Why are Sign Languages Included in the Ethnologue?

Ted Bergman | August 1, 2013

Sign languages are not in the same category as all the other languages in Ethnologue, people say to me. What is the reason they are included right along with spoken languages?

It’s a fair question. And in fact, up until the Eleventh edition, Ethnologue did not include any signed languages. But it might be surprising to learn how similar these languages are to “spoken” languages as they are often called. There are differences, of course, but there are also many similarities. For example: complexity. It will surprise some to learn that a fully developed sign language has a grammar that is just as complex as any other.

Can they truly be languages? People say, we don’t read and write sign languages. Well, in fact, systems have been developed to write sign languages for others to read but it is true that few deaf people write their sign languages. On the other hand, sign languages are not so different in this regard since in fact the majority of spoken languages have not been reduced to writing either.

Some ask, aren’t sign languages just hand motions that stand for words in the person’s national language? No, signs stand for concepts just as words in a spoken language do. But they don’t match up one for one. Some signs will have a range of meaning that covers several words; some words will need different signs depending on the context in which the word is used. And while there is a system for signing English, for example, and it uses quite a few of the same signs as American Sign Language, it’s not a natural language. ASL has an entirely different grammar that is more natural, streamlined and fine-tuned for use in a visual medium.

But, some might think, there are lots of people and especially older people who are very hard-of-hearing. Most of them don’t even know a sign language. That’s true, and so the population of people using signed languages in an Ethnologue entry counts only those for whom signing is their primary language. The primary consideration is language, not how well people can hear. Each person is to be included in the population of one and only one of the world’s languages so that there is no double counting. At least that is the goal.

Many may think: don’t deaf people read lips? So isn’t their true language the same as those around them? Isn’t signing just what they use to communicate with other deaf people? Don’t deaf people read and write the language spoken in their country? Well, yes and no to this question. A few do lip-read to some extent, learn to speak and go to school with hearing children. But the vast majority world-wide never learn to adequately lip-read, let alone speak, read and write. Even the best lip-readers are constantly playing a guessing game. For deaf people who know a sign language, most prefer to use it rather than speech and lip-reading—and they use it with hearing people who sign as well as with other deaf. Although some deaf people read and write well, many do not. This is not surprising as it’s very difficult to learn to read a spoken language that they have never heard.

Why so many sign languages then?

With the eleventh edition SIL finally recognized that a list of the world’s languages would have to include signed languages to be legitimate. Sixty nine were included in that edition.

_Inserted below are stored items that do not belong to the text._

Simulation summary

HSE06 predicts that Cd substituting for Al in AuCu2AlS4 [I-42m] (1 in 4) has a substitutional energy of 2.5 eV.
mBEEF gives Au substituting for Ag in AgCoRu6 [P4/mmm] (1 of 4 replaced) (remark: doubtful: it includes the strain energy of another functional's geometry) a substitutional energy of -1.0 eV.
r2SCAN gives Pb substituting for Sn in Cu3Au-type Pt3Sn (1 of 8 replaced) a substitutional energy of 1.1 eV.
r2SCAN predicts that Ga substituting for Cd in chalcopyrite cadmium tin arsenide [I-42d] (1 of 8 replaced) (remark: doubtful) has a substitutional energy of 0.2 eV.
r2SCAN gives Co substituting for Pt in AuLa2PtZn4 [Amm2] (1 of 4 replaced) a substitutional energy of 2.5 eV.
AM05 predicts that Al substituting for Ti in ilmenite NiTiO3 [R-3] (1 in 8) (remark: not the ground state; doubtful: it includes the strain energy of another functional's geometry) has a substitutional energy of 2.0 eV.
r2SCAN predicts that P substituting for S (site 3 of 3) in Sc8Se3S4 [C2/m] (1 in 8) has a substitutional energy of 0.6 eV.
PBEsol gives Cd substituting for Zn in Cu2ZnSnS4 [Pmn21] (1 in 4) a substitutional energy of 0.4 eV.
r2SCAN gives Hf substituting for Nb in Al3Nb2Pd [P6_3/mmc] (1 of 12 replaced) a substitutional energy of -0.1 eV.
BEEF-vdW gives S substituting for N (site 1 of 2) in Sc10Ge4N3 [I4/mmm] (1 in 6) (remark: doubtful: it includes the strain energy of another functional's geometry) a substitutional energy of 2.5 eV.
r²SCAN+D3(BJ) gives Sc substituting for Zn in chalcopyrite zinc tin phosphide [I-42d] (1 of 10 replaced) a substitutional energy of -0.1 eV.
optPBE-vdW gives Lu substituting for Sc in LaSc2Zn [P4/mmm] (1 of 16 replaced) (remark: doubtful: it includes the strain energy of another functional's geometry) a substitutional energy of 0.0 eV.
MACE-MPA-0 (machine-learned potential) predicts that O substituting for N (next to 2 Hf, 2 Ti and 2 Zr) in HfN2TiZr2 [Amm2] (1 of 8 replaced) has a substitutional energy of -1.6 eV.
rev-vdW-DF2 gives Lu substituting for Y in In3NiRh2Y3 [P31m] (1 of 9 replaced) (remark: doubtful: it includes the strain energy of another functional's geometry) a substitutional energy of 0.1 eV.
LDA gives Cd substituting for Al (next to 10 Al and 2 Si) in Al8Si [I4/mmm] (1 of 64 replaced) (remark: doubtful: it includes the strain energy of another functional's geometry) a substitutional energy of 0.7 eV.
HSE06 gives Hg substituting for In in AgCl6InLi2 [R3] (1 of 4 replaced) a substitutional energy of 3.7 eV.
LDA predicts that Hf substituting for Ag in phi-AgIn2 (1 of 8 replaced) (remark: doubtful: it includes the strain energy of another functional's geometry) has a substitutional energy of 0.3 eV.
MACE-MPA-0 (machine-learned potential) predicts that Ni substituting for Rh (next to 8 Rh and 4 Ru) in Ru4Rh5 [I4/mmm] (1 in 15) has a substitutional energy of 0.4 eV.
LDA predicts that Pb substituting for In in AlIn3O8Zn2 [R-3m] (1 of 6 replaced) (remark: doubtful: it includes the strain energy of another functional's geometry) has a substitutional energy of 2.6 eV.
PBEsol predicts that Sc substituting for Hf (8-fold site) in Ge3Hf5 [P6_3/mcm] (1 of 20 replaced) has a substitutional energy of -0.2 eV.
rev-vdW-DF2 predicts that Te substituting for S (site 2 of 3) in PdNb2S6 [C2/m] (1 in 18) (remark: doubtful: it includes the strain energy of another functional's geometry) has a substitutional energy of 1.2 eV.
PBEsol gives I substituting for Te (site 3 of 3) in MgTe3Zn2 [Cc] (1 of 18 replaced) a substitutional energy of 1.2 eV.
r²SCAN+rVV10 predicts that Zn substituting for Mg in Ba2MgRuO6 [Fm-3m] (1 in 4) (remark: not the ground state) has a substitutional energy of 3.0 eV.
LDA predicts that Ge substituting for Al (next to 2 Ag and 10 Al) in Ag5Al6 [C2/m] (1 of 18 replaced) (remark: doubtful: it includes the strain energy of another functional's geometry) has a substitutional energy of 0.3 eV.
PBEsol predicts that P substituting for N (site 3 of 6) in AlIn3N8Sc4 [Pmm2] (1 of 16 replaced) has a substitutional energy of 3.1 eV.
r2SCAN gives Si substituting for As (site 1 of 2) in AsNbPTa [Cc] (1 of 8 replaced) a substitutional energy of 1.0 eV.
HSE06 predicts that Ag substituting for Mo in MoTa2W [F-43m] (1 of 8 replaced) (remark: doubtful) has a substitutional energy of 2.4 eV.
PBEsol gives As substituting for Ge (site 1 of 5) in Sn3Si3CGe5 [Cm] (1 in 15) a substitutional energy of 0.1 eV.
r²SCAN+D3(BJ) predicts that H substituting for O in α-tellurium dioxide [P4_12_12] (1 of 16 replaced) (remark: doubtful: it includes the strain energy of another functional's geometry) has a substitutional energy of 3.5 eV.
PBEsol gives P substituting for S (site 2 of 3) in Cr5S8 [C2/m] (1 of 16 replaced) (remark: not the ground state) a substitutional energy of 1.2 eV.
MACE-MPA-0+D3(BJ) (machine-learned potential) gives Sc substituting for Cd in chalcopyrite CdSiAs2 [I-42d] (1 in 8) a substitutional energy of -1.3 eV.
PBEsol gives Fe substituting for Ge in Ti5Ge3 [P63/mcm] (1 in 12) a substitutional energy of 2.0 eV.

Simulation summary

Compound	Space group	Case	Functional	Remark	Result	experimental value
stibnite Sb2S3	Pnma	nanosheet, 2-layer stack	LDA	-	electron affinity χ 4.40 eV	-
cubic CaF2	Fm-3m	-	LDA	-	a-axis lattice constant 5.325 Å	a = 5.463 Å (cubic, 300 K)
tetragonal HfZrGe2O8	P422	-	r2SCAN	doubtful	directional harmonic mean hole mass ⟨1/mh*⟩⁻¹ 2.095 m0	-
6R-TaS2	R3m	neutral S vacancy defect (site 3 of 4), sulfur-rich, 24 atoms/cell	PET-OMat-S (machine-learned potential)	doubtful: it includes the strain energy of another functional's geometry	E_form 2.83 eV	-
HfTi2Co3Ge2Si	Pm	-	PBE	-	electronic DOS in a window of about ±0.4 eV centered on the Fermi energy 0.724 states/eV per atom	-
SnGeS4	P2/m	sheet, 1 layer	PBE+D3(BJ)	-	directional harmonic mean hole mass ⟨1/mh*⟩⁻¹ 0.485 m0	-
cubic Co3NiSi8	Pm-3m	Ge substitutional on Si, 1 out of 16	PBEsol	-	electronic DOS in a window of about ±0.4 eV centered on the Fermi energy 0.274 states/eV per atom	-
monoclinic Ru4PdNi3Si4	Pm	neutral Ru vacancy defect (site 1 of 4), cell size N_atoms = 24	rev-vdW-DF2	-	electronic DOS in a window of about ±0.4 eV centered on the Fermi energy 0.701 states/eV per atom	-
orthorhombic Ti4TaNbMoAl9	Pmmm	-	LDA	-	average distance between Mo and its 12 nearest neighbours 2.771 Å	-
trigonal TaWS3Se	P3m1	Nb substitutional on Ta, 1 out of 4	PBE+D3(BJ)	-	substitutional energy -0.09 eV	-
(010)-oriented orthorhombic TiNbMo2 surface	Imm2	film thickness 8.8 Å	PBEsol	-	electronic DOS in a window of about ±0.2 eV centered on the Fermi energy 1.093 states/eV per atom	-
(10-10)-oriented wurtzite CdS surface	-	film thickness 14.6 Å	HSE06@PBE	-	calculated VBM–CBM gap 2.20 eV	bulk CdS (hexagonal (wurtzite), P63mc): band gap 2.44 eV (powder, UV-Vis diffuse reflectance)
trigonal AsSbCl3I3	P3	nanosheet, 2-layer stack	r2SCAN+D3(BJ)	-	avg. NN distance rNN 2.501 Å; thickness d from the bottommost to the topmost atom 9.813 Å; mean interlayer distance 6.493 Å	-
trigonal Ga4Se3S	P3m1	-	PBE0@PBE	-	calculated widest gap in the density of states around EF 2.435 eV; calculated energy separation between the highest filled and lowest empty states 2.435 eV	-
orthorhombic Re3Al	Cmcm	C substitutional on Al, 1 out of 6	r2SCAN	-	substitutional energy 2.95 eV	-
monoclinic InGaO3	-	-	MACE-MPA-0+D3(BJ) (machine-learned potential)	-	ΔEf -1.95 eV atom⁻¹	-
(100)-oriented tetragonal FePdNi2 surface	I4/mmm	film thickness 5.4 Å	PBEsol	-	specific surface energy 2.39 J/m²	-
WMo3S8	Imm2	Fe substituting for Mo (site 1 of 2), 1 in 6	r2SCAN+D3(BJ)	-	M_tot per cell 2.001 Bohr magnetons; maximum atom-resolved spin moment 2.290 Bohr magnetons	-
orthorhombic RuCo2NiSi8	Pmmm	-	PBEsol	-	a-axis lattice constant 3.777 Å; b 5.539 Å; unit cell dimension c 7.543 Å; density 5.286 g/cm^3; avg. NN distance rNN 2.314 Å; average distance between Co and its 8 nearest neighbours 2.304 Å	-
gamma-MoC	P-6m2	Mn substitutional on Mo, doped with 12.5% manganese	PBEsol	-	a-axis lattice constant 2.869 Å; unit cell dimension c 2.779 Å; mean distance between the dopant and its 6 nearest neighbours 2.119 Å; change in average atomic volume -2.689 %	-
orthorhombic CrMn2GaN	Pmm2	Ti substitutional on Cr (site 2 of 2), doped with 25% titanium	LDA	-	electronic DOS in a window of about ±0.4 eV centered on the Fermi energy 0.989 states/eV per atom; spin polarisation near the Fermi level 3.68 %; M_tot per cell 6.306 Bohr magnetons; maximum atom-resolved spin moment 0.868 Bohr magnetons	-
orthorhombic SnGe3Si2N8	Imm2	Al substitutional on Si, 1 out of 4	r2SCAN0	doubtful	M_tot per cell 0.500 Bohr magnetons; maximum atom-resolved spin moment 0.120 Bohr magnetons	-
trigonal CoI2	P-3m1	-	rev-vdW-DF2	-	electronic DOS in a window of about ±0.2 eV centered on the Fermi energy 0.838 states/eV per atom; mean Fermi velocity ⟨vF⟩ 2.361 10⁵ m/s; spin polarisation near the Fermi level 97.22 %; maximum atom-resolved spin moment 0.909 Bohr magnetons	-
(11-20)-oriented rhombohedral CeTiS2 surface	R-3m	film thickness 5.6 Å	MACE-MPA-0 (machine-learned potential)	-	specific surface energy 0.73 J/m²	-
(010)-oriented orthorhombic Zn2SSe surface	Pmc21	film thickness 6.7 Å	PBEsol	-	ionisation energy 5.61 eV	-
(100)-oriented tetragonal GaAl2SbAs2 surface	I-4m2	film thickness 8.4 Å	HSE06@PBE	-	ionisation energy 5.22 eV	-
NaBeAs	P63/mmc	(11-20) surface, 3.8 Å film	PBEsol	-	avg. NN distance rNN 2.312 Å; z_max − z_min of the slab's atomic positions 2.416 Å; shortest interatomic distance 2.075 Å	-
Mn3Ir	-	slab model of the (0001) surface, ~8 Å thick, outermost Mn replaced by Al	PBEsol	-	vacuum work function 4.74 eV	-
HfZr4N5	Immm	-	PBEsol	-	electronic DOS in a window of about ±0.2 eV centered on the Fermi energy 0.302 states/eV per atom	-
monoclinic Fe3Pt6Ni2Ag	C2/m	-	PBE	-	density 15.11 g/cm^3; avg. NN distance rNN 2.652 Å; a-axis lattice constant 9.328 Å; b 5.536 Å; unit cell dimension c 6.658 Å; interaxial angle β in the conventional cell 92.42 °	-
orthorhombic Hf3ZrCN3	Amm2	-	PBE+SOC	doubtful: it includes the strain energy of another functional's geometry	ΔEf -1.55 eV atom⁻¹	-
HgZnF4	Cmmm	-	PET-MAD-S 1.6 (machine-learned potential)	-	average volume per atom 14.0 A^3/atom	-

That brings up another question: how do we know that one sign language is different from another and deserves a separate entry? A good test is whether people can understand a video, or can understand a discussion going on in the other language variety when they are not part of the conversation. Another concern is whether there is an attitude of acceptance toward the other’s signing. If so on both points, we count them as using dialects of the same language deserving only a single entry.

Often each country has its own, unique sign language. This comes about because a sign language develops naturally when deaf people come together, and because schools are not standardized across the world. Many schools for the deaf have been started by missionaries or other foreigners so there is often a link to the foreign sign language in the new. However as time goes by, new words and other innovations are added and now the challenge is to find out how much mutual intelligibility still exists between a new sign language and its source, and what attitudes exist. The sign language used in the Philippines is based on American Sign Language and is still very similar to it, for instance, but due to national pride, Filipino Sign Language is given a separate entry. Things like this happen in spoken languages too; Danish and Norwegian are mutually-intelligible but have separate entries.

Some countries have more than one signed language. The west of Panama signs differently from the east. In Nepal, besides Nepali Sign Language there are three “village sign languages” that we know about. Village sign languages are ones typically used by deaf and hearing alike when the population in a small region has a significantly high number of deaf people.

The eleventh edition listed 69 and the thirteenth edition has 136 living sign languages. We know there are many more, but research is needed to document attitudes and which varieties are separate languages and not dialects of another language. Research on signed languages of the world lags far behind most other language families.

There is one major difference between spoken and signed languages. Children born deaf are usually born to hearing parents. At most ten percent of children born deaf are born to a parent who is also deaf. So most deaf children cannot learn a language from their parents. Instead they learn when they are sent to a school for the deaf or when they find a community of deaf people to learn it from, usually in a city near where there is also a deaf school.

Another difference is that while writing systems have been developed for writing sign languages, usually people who are deaf communicate face to face. Rather than writing, they record stories, instruction and so forth on a video medium. For every day communication, a webcam and access to the internet is the preferred way to dialogue.

In short, signed languages, of which there are many, truly deserve to be considered real languages in every way, and that’s why they are included in Ethnologue.